Kenny Clark signs 3-year deal with Green Bay Packers
Green Bay Packers defensive tackle Kenny Clark, like the rest of the veterans on the team, reported to training camp on Sunday before the team officially kicks off practices on Monday. On the eve of camp, Clark received some great news: His three-year extension with the Packers was to be finalized.
According to NFL Network’s Ian Rapoport, the former first-round pick and three-time pro bowler signed a three-year extension with Green Bay that is worth $64 million. As a reminder, Clark was due $15.5 million in base salary this season — which was the final year on the four-year extension he signed with the team back in August of 2020. Clark also carried a $27.5 million cap hit. That number is expected to decline as the team likely structured the deal in a way where he’s paid a large signing bonus on the front end, which is spread over multiple years on the salary cap, and his salaries increase year-by-year.
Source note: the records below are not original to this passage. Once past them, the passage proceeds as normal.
DFT (r2SCAN) gives MgZnSi2As4 (I-4) a largest shear thickness coupling k2 of 0.1 %, a largest clamped film e31f of 0.08 C/m² and a largest harvesting figure of 0.1 GPa.
r2SCAN and HSE06 predicts that La3CoSiS7 (P6_3) has a largest shear thickness coupling k2 of 6.1 %, a largest clamped film e31f of 0.83 C/m² and a largest harvesting figure of 3.9 GPa.
r2SCAN+rVV10 and r2SCAN predicts that BeCdSn2As4 (I-4) has a largest shear thickness coupling k2 of 0.0 %, a largest clamped film e31f of 0.06 C/m² and a largest harvesting figure of 0 GPa.
r2SCAN+rVV10 and r2SCAN gives orthorhombic GeS2 (Fdd2) a largest shear thickness coupling k2 of 0.8 %, a largest clamped film e31f of 0.08 C/m² and a largest harvesting figure of 0.1 GPa.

{"formula": "Si27C18O45H54 model of porous organosilicate glass (SiCOH) with two methyls for every three silicon atoms", "case": "one Cl2 molecule, static structure, most stable location in one simulation box, center-to-nearest-atom distance in undisturbed glass: 2.94 Å, shortest contact: Cl···O 2.80 Å", "xc": "r2SCAN+rVV10", "remark": "the glass is a bond-switching model; for the intact gas, which may also react with the glass", "Bader charge of the molecule [e]": -0.02, "bond length in the molecule [Å]": 1.995, "largest displacement of an atom of the glass [Å]": 0.27, "strain energy of the glass [eV]": 0.02}
{"formula": "hydrogenated amorphous silicon carbide (SiC:H) with 42% H (modelled as Si40C44H60)", "case": "one CO molecule, at one cell's bottleneck, in a ring of 10 Si and 10 C atoms, centred 1.61 Å from the nearest atom of the undisturbed glass, closest contact C to H 1.85 Å, at the transition state", "xc": "r2SCAN+rVV10", "remark": "the glass is a bond-switching model; for the intact gas, which may also react with the glass", "Bader charge of the molecule [e]": -0.11, "bond length in the molecule [Å]": 1.144, "largest displacement of an atom of the glass [Å]": 1.09, "strain energy of the glass [eV]": 0.97}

Compound; Functional; Remark; Result
glassy Se0.5Sb0.35Ge0.15; r2SCAN with HSE06's shift; "a learned potential made the glass; this method failed a lab check: Tauc gap, between like materials"; calculated Tauc bandgap Eg 0.884 eV
glassy Se0.71Ge0.16Sb0.13; r2SCAN with HSE06's shift; a learned potential made the glass; index of refraction (n) for 1550 nm light 2.702
glassy Ta0.53La0.38Ti0.09O2.08; r2SCAN+rVV10; a learned potential made the glass; "mass per unit volume 7.043 g/cm³; Young's modulus E 87.2 GPa; mean cationic coordination number ⟨CN⟩ 6.37; average bond length 2.210 Å; formation energy -3.37 eV/atom"
glassy Sn0.8Si0.12Al0.08Ox; r2SCAN+rVV10; a learned potential made the glass; "mass per unit volume 5.954 g/cm³; Young's modulus E 123 GPa; mean cationic coordination number ⟨CN⟩ 5.62; average bond length 2.016 Å; formation energy -1.96 eV/atom"
glassy Sr0.49Ti0.44Ta0.07O1.54; DFT (r2SCAN); a learned potential made the glass; static dielectric constant 16.3
glassy As0.46Se0.34Ge0.2; r2SCAN+rVV10; a learned potential made the glass; "mass per unit volume 4.594 g/cm³; Young's modulus E 24.2 GPa; mean number of nearest neighbours 2.86; average bond length 2.448 Å; formation energy -0.0298 eV/atom"
glassy Se0.44Ge0.36Sb0.15S0.05; r2SCAN+rVV10; a learned potential made the glass; "mass per unit volume 4.838 g/cm³; Young's modulus E 25.6 GPa; mean number of nearest neighbours 2.89; average bond length 2.514 Å; formation energy -0.116 eV/atom"
amorphous Si73B27 oxide; r2SCAN+rVV10; a learned potential made the glass; "mass per unit volume 2.086 g/cm³; Young's modulus E 47.4 GPa; mean cationic coordination number ⟨CN⟩ 3.72; average bond length 1.565 Å; formation energy -2.85 eV/atom"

{"compound": "Zr6CoGa2H10", "space_group": "P-62c", "method": "DFT-r2SCAN", "electrons per atom (filled shells, Ga 4p)": 2.3, "band centre from the Fermi level (filled shells, Ga 4p) [eV]": -2.36, "electrons per atom (filled shells, H 1s)": 1.1, "band centre from the Fermi level (filled shells, H 1s) [eV]": -6.55}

Rapoport also noted that Clark would receive $29 million in 2024, nearly $15 million more than he would have received by playing out the season. The Milwaukee Journal Sentinel’s Tom Silverstein reported that Clark’s signing bonus is $17.5 million, so we can infer, assuming both reports are correct, that Clark’s salary will be close to $11.5 million this year. That would mean that his cap hit would be around the range of $26.4 million in 2024. $10.5 million of that comes from previous prorated signing bonuses, though, which means that he will have a significantly lighter cap hit in 2025. Still, that’s a cap savings of about a million dollars immediately.
Per Spotrac, that $26.4 million cap hit would rank around third in the league in 2024 among defenders — again, mostly due to converting previous salaries into signing bonuses — but Clark’s $21.4 million average per year in new money ranks just 11th among interior defensive linemen. A $17.5 million signing bonus ranks 14th.
Considering that an aggregate of 80 NFL coaches, scouts and executives ranked Clark as the ninth-best defensive tackle in football per ESPN’s Jeremy Fowler — with at least one voter placing him in the top five — that seems like a pretty good deal.
Now that Clark’s contract is out of the way, all eyes are officially on the upcoming Jordan Love extension, which will likely be the largest contract that the franchise has ever given a player. With a soft deadline placed by both sides around the start of training camp, the next 24 hours should be pretty impactful for the Packers’ quarterback of the future.